What you are asked to do: Copy all lines holding the word "states" from the entries.

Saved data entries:
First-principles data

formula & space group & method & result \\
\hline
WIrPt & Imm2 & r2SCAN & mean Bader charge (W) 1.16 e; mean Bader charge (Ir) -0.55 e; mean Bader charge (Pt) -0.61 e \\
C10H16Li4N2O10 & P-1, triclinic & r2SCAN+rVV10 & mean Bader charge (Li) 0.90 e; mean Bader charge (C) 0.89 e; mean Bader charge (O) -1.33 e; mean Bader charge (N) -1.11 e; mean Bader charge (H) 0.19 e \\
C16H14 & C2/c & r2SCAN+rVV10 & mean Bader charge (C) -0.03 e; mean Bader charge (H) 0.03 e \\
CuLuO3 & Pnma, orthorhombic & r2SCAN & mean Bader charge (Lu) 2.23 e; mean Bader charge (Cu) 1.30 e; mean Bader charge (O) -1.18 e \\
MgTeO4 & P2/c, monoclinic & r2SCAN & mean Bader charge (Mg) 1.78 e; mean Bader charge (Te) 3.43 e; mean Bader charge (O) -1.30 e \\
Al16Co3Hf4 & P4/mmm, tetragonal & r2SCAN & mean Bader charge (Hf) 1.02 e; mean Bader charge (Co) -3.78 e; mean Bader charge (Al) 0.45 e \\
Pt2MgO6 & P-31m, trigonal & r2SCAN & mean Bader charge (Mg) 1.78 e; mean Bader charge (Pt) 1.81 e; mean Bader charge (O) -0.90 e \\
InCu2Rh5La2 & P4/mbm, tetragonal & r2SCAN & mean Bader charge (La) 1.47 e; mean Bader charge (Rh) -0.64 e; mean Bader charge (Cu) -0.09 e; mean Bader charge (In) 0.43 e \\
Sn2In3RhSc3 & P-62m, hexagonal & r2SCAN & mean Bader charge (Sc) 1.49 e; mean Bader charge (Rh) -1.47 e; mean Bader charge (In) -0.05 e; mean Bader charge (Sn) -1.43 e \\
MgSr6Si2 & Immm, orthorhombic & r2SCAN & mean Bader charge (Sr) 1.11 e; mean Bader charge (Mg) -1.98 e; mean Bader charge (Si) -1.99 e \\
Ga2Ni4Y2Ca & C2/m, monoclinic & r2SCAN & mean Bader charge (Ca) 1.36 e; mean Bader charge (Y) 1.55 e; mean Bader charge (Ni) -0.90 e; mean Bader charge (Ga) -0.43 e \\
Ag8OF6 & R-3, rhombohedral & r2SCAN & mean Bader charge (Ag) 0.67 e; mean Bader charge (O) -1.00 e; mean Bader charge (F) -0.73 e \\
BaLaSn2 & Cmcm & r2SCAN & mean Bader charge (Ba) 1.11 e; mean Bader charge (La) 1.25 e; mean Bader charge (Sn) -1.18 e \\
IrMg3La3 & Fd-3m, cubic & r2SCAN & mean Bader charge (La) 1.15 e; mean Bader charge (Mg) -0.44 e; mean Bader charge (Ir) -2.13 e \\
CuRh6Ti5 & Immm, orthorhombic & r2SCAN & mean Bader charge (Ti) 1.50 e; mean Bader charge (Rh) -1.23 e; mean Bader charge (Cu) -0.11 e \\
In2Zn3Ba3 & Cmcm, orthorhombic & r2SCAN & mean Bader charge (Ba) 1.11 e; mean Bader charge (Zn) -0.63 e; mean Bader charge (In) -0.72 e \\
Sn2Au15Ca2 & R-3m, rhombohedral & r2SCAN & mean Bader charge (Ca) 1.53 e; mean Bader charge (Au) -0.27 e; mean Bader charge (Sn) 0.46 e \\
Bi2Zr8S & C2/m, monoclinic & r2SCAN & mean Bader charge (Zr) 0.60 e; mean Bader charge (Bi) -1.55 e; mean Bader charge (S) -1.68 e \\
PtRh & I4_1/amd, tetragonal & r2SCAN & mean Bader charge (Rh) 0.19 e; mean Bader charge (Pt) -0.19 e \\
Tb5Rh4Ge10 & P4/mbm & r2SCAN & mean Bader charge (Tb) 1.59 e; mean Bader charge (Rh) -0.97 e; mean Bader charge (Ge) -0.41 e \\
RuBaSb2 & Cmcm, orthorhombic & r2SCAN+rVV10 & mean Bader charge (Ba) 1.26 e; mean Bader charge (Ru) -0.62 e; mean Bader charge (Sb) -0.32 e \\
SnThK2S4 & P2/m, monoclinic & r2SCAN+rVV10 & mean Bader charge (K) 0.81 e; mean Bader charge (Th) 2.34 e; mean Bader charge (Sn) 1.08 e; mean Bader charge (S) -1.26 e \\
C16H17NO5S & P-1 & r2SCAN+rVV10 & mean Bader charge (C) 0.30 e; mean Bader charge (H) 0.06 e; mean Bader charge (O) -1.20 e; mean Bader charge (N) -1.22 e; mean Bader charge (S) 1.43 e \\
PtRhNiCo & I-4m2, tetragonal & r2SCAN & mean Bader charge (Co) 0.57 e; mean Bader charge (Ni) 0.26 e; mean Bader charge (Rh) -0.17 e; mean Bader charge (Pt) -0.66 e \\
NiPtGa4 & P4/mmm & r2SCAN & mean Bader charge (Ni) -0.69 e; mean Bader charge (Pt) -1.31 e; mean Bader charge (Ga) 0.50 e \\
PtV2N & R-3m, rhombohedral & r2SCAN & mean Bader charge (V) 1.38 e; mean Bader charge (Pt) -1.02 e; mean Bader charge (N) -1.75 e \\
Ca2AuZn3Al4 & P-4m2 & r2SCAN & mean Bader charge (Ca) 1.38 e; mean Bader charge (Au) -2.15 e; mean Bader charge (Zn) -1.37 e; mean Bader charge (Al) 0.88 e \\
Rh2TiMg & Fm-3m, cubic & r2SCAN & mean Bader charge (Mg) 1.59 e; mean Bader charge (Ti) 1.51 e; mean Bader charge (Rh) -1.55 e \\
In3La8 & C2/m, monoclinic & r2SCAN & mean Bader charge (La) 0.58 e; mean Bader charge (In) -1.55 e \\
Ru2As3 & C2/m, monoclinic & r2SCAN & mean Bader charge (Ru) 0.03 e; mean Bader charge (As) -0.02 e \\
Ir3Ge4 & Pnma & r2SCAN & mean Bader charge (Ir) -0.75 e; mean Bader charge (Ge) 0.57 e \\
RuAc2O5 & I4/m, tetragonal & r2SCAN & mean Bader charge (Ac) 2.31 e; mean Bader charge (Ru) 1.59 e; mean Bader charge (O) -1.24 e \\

---

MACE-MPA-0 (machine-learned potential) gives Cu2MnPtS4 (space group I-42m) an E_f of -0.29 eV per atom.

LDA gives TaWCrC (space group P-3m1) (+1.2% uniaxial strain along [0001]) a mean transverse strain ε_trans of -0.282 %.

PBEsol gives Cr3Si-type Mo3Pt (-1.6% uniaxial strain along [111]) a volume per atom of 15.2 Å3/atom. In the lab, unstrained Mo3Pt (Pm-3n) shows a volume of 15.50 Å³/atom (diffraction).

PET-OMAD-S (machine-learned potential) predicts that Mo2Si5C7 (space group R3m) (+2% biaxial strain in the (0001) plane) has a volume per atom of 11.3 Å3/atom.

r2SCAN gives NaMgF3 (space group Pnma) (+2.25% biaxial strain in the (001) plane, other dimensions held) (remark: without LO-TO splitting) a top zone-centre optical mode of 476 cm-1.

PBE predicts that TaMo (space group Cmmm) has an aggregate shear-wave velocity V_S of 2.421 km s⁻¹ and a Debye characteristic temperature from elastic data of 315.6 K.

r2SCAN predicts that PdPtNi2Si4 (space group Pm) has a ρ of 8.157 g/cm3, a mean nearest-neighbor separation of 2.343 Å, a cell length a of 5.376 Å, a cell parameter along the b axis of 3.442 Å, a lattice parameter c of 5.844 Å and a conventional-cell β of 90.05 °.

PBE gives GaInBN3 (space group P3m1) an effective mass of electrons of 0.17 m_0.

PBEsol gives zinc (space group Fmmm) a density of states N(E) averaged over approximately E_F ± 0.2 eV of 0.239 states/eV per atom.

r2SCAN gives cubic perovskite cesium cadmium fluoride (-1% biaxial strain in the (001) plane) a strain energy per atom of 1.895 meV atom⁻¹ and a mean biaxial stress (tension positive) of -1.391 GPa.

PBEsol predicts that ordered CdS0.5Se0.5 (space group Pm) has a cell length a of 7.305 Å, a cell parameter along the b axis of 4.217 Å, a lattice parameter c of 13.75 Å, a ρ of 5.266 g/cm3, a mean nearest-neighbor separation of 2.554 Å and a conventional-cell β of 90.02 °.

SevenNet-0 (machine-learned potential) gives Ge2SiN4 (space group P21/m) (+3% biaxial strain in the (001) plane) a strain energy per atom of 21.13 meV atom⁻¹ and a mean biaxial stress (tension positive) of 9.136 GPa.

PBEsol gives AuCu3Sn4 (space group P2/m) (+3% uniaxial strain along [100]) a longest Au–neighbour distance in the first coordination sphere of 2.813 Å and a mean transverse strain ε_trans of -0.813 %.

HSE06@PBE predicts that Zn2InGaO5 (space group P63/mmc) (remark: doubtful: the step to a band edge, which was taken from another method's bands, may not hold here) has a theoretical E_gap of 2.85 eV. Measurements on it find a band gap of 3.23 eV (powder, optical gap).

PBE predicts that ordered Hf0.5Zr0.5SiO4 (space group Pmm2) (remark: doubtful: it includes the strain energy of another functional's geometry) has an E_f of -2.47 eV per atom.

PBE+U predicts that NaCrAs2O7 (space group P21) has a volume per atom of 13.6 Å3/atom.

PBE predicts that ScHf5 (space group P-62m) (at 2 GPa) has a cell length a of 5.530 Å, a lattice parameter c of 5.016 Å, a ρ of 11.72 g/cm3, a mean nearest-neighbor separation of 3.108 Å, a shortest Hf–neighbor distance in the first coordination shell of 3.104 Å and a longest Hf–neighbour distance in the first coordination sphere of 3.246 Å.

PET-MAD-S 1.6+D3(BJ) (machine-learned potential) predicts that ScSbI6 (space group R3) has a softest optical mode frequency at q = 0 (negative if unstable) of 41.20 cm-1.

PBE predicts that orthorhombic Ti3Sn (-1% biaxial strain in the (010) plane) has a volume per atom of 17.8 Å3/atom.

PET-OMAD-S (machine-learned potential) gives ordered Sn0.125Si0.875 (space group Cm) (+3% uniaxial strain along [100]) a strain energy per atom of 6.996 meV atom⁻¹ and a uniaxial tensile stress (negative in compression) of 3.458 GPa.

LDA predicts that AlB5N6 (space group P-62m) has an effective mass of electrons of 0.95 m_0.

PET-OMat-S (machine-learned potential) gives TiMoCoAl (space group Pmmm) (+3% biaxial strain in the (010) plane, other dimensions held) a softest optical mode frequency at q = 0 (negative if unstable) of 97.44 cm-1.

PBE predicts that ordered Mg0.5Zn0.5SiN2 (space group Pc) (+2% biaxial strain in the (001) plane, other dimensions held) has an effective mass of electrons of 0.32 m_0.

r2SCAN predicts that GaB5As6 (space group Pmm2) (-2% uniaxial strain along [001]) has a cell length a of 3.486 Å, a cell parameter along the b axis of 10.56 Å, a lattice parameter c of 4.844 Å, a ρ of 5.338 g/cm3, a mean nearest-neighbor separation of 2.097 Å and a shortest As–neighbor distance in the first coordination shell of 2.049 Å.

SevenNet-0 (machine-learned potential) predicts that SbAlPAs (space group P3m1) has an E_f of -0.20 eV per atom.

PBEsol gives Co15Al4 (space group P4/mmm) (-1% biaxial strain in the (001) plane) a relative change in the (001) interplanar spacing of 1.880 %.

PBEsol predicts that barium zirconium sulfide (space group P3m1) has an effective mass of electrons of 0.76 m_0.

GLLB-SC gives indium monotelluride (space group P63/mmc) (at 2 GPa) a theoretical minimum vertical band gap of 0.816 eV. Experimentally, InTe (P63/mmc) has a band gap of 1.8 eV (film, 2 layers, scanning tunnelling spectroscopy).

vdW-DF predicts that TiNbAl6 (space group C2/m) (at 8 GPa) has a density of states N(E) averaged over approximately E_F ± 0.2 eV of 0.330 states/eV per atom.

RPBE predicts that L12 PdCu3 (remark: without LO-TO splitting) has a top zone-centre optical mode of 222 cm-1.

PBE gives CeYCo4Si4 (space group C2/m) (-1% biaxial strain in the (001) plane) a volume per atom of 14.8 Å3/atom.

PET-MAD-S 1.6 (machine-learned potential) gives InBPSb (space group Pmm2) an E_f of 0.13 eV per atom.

Result:
PBEsol gives zinc (space group Fmmm) a density of states N(E) averaged over approximately E_F ± 0.2 eV of 0.239 states/eV per atom.
vdW-DF predicts that TiNbAl6 (space group C2/m) (at 8 GPa) has a density of states N(E) averaged over approximately E_F ± 0.2 eV of 0.330 states/eV per atom.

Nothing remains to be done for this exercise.